#### [TASK TO COMPLETE]
According to the conference proposal on studying selfies, how long is the "snippet" of research that Fishbowl participants will be asked to share?

#### [PASSAGE PROVIDED]
--------

AoIR Conference Panels 2014

PROPOSAL FOR INTER-LOCKING

FISHBOWL/ROUNDTABLE/PRE-CONFERENCE WORKSHOP


ASSOCIATION OF INTERNET RESEARCHER’S CONFERENCE

DAEGU, KOREA 2014

 

Studying Selfies: Issues, Methods, Pedagogy

 

RATIONALE:

 

For Internet scholars, the “selfie phenomenon” represents a paradox. As objects, selfies (photos taken by oneself, usually with a phone, and often circulated in social networks) tend to incur cultural scorn and shaming. Yet as a cultural practice, selfie circulation grows by the moment, moving far beyond the clichéd province of bored teenagers. Popular notions of about what selfies are—and what they ought to mean—often take conflicting and contradictory forms. These include, but are not limited to, the notion of selfie as discourse (e.g. as an expression of narcissism, amateurism, self determination); selfie as evidence (of intimacy, authenticity, surveillance); selfie as affect (producing laughter, shock, shame, etc.); and/or selfie as a site of ethics (of production, consumption, circulation, remixing, etc.)

The rapid spread of camera-enabled mobile phones worldwide means that selfies have become a global phenomenon. Yet dominant discourses about selfies tend to be extremely U.S. focused. This October, we propose to gather a group of emerging scholars, published researchers, and teacher/activists interested in a robust consideration of “selfie expression,” as it occurs globally. We propose to use the format of Fishbowl, Roundtable and Pre-Conference Workshop, as follows:
FISHBOWL: BORDERS OF THE SELFIE

As we recently discovered in our 300 strong online Selfie Research Network, most academics studying selfies are doing so in isolation, largely unaware of research going on elsewhere. This Fishbowl is being proposed by an international group of doctoral candidates largely new to AoIR. Our object will be to gather information about peoples’ experiences taking, sharing and researching selfies among different populations of the world. Keeping with the conference theme of boundaries and their traversals, we plan on asking participants to share a three-minute “snippet” of their research, focusing on questions like: What sorts of locations, populations, or other borders does your selfie research cross? Where do feel yourself involved in ‘boundary work’ with selfies, vis a vis issues of theoretical framing, or ethical concerns?

--------

#### [LISTED ENTRIES]
| compound | theory | remark | zero-frequency dielectric constant |
|---|---|---|---|
| glassy La0.9Si0.1O1.246N0.203 | ML-r²SCAN | a learned potential made the glass | 26.2 |
| amorphous Zr47Ti41Ta12 oxide | ML-r²SCAN | a learned potential made the glass | 25.3 |
| glassy In58Se42 | ML-r²SCAN | a learned potential made the glass | 27.6 |
| glassy (ZnO)0.629(WO3)0.247(In2O3)0.073(Al2O3)0.051 | ML-r²SCAN | a learned potential made the glass | 13.4 |
| glassy (Al2O3)0.307(SiO2)0.484(ZnO)0.209 | ML-r²SCAN | a learned potential made the glass | 6.97 |
| glassy (HfO2)0.59(SiO2)0.36(ZrO2)0.05 | ML-r²SCAN | a learned potential made the glass | 12.0 |
| glassy (ZnO)0.734(In2O3)0.085(WO3)0.136(La2O3)0.045 | ML-r²SCAN | a learned potential made the glass | 16.3 |
| amorphous Al60Si26B14 oxynitride with 64% N | ML-r²SCAN | a learned potential made the glass | 8.8 |
| amorphous Ge45S36Te19 | ML-r²SCAN | a learned potential made the glass | 18.6 |
| amorphous Ti50Ga32Si18 oxide | ML-r²SCAN | a learned potential made the glass | 15.0 |
| amorphous P15Ta11Te74 | ML-r²SCAN | a learned potential made the glass | 30.9 |
| glassy Bi51Se49 | ML-r²SCAN | a learned potential made the glass | 32.3 |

--------

#### [SOLUTION TO THIS EXERCISE]
Three minutes.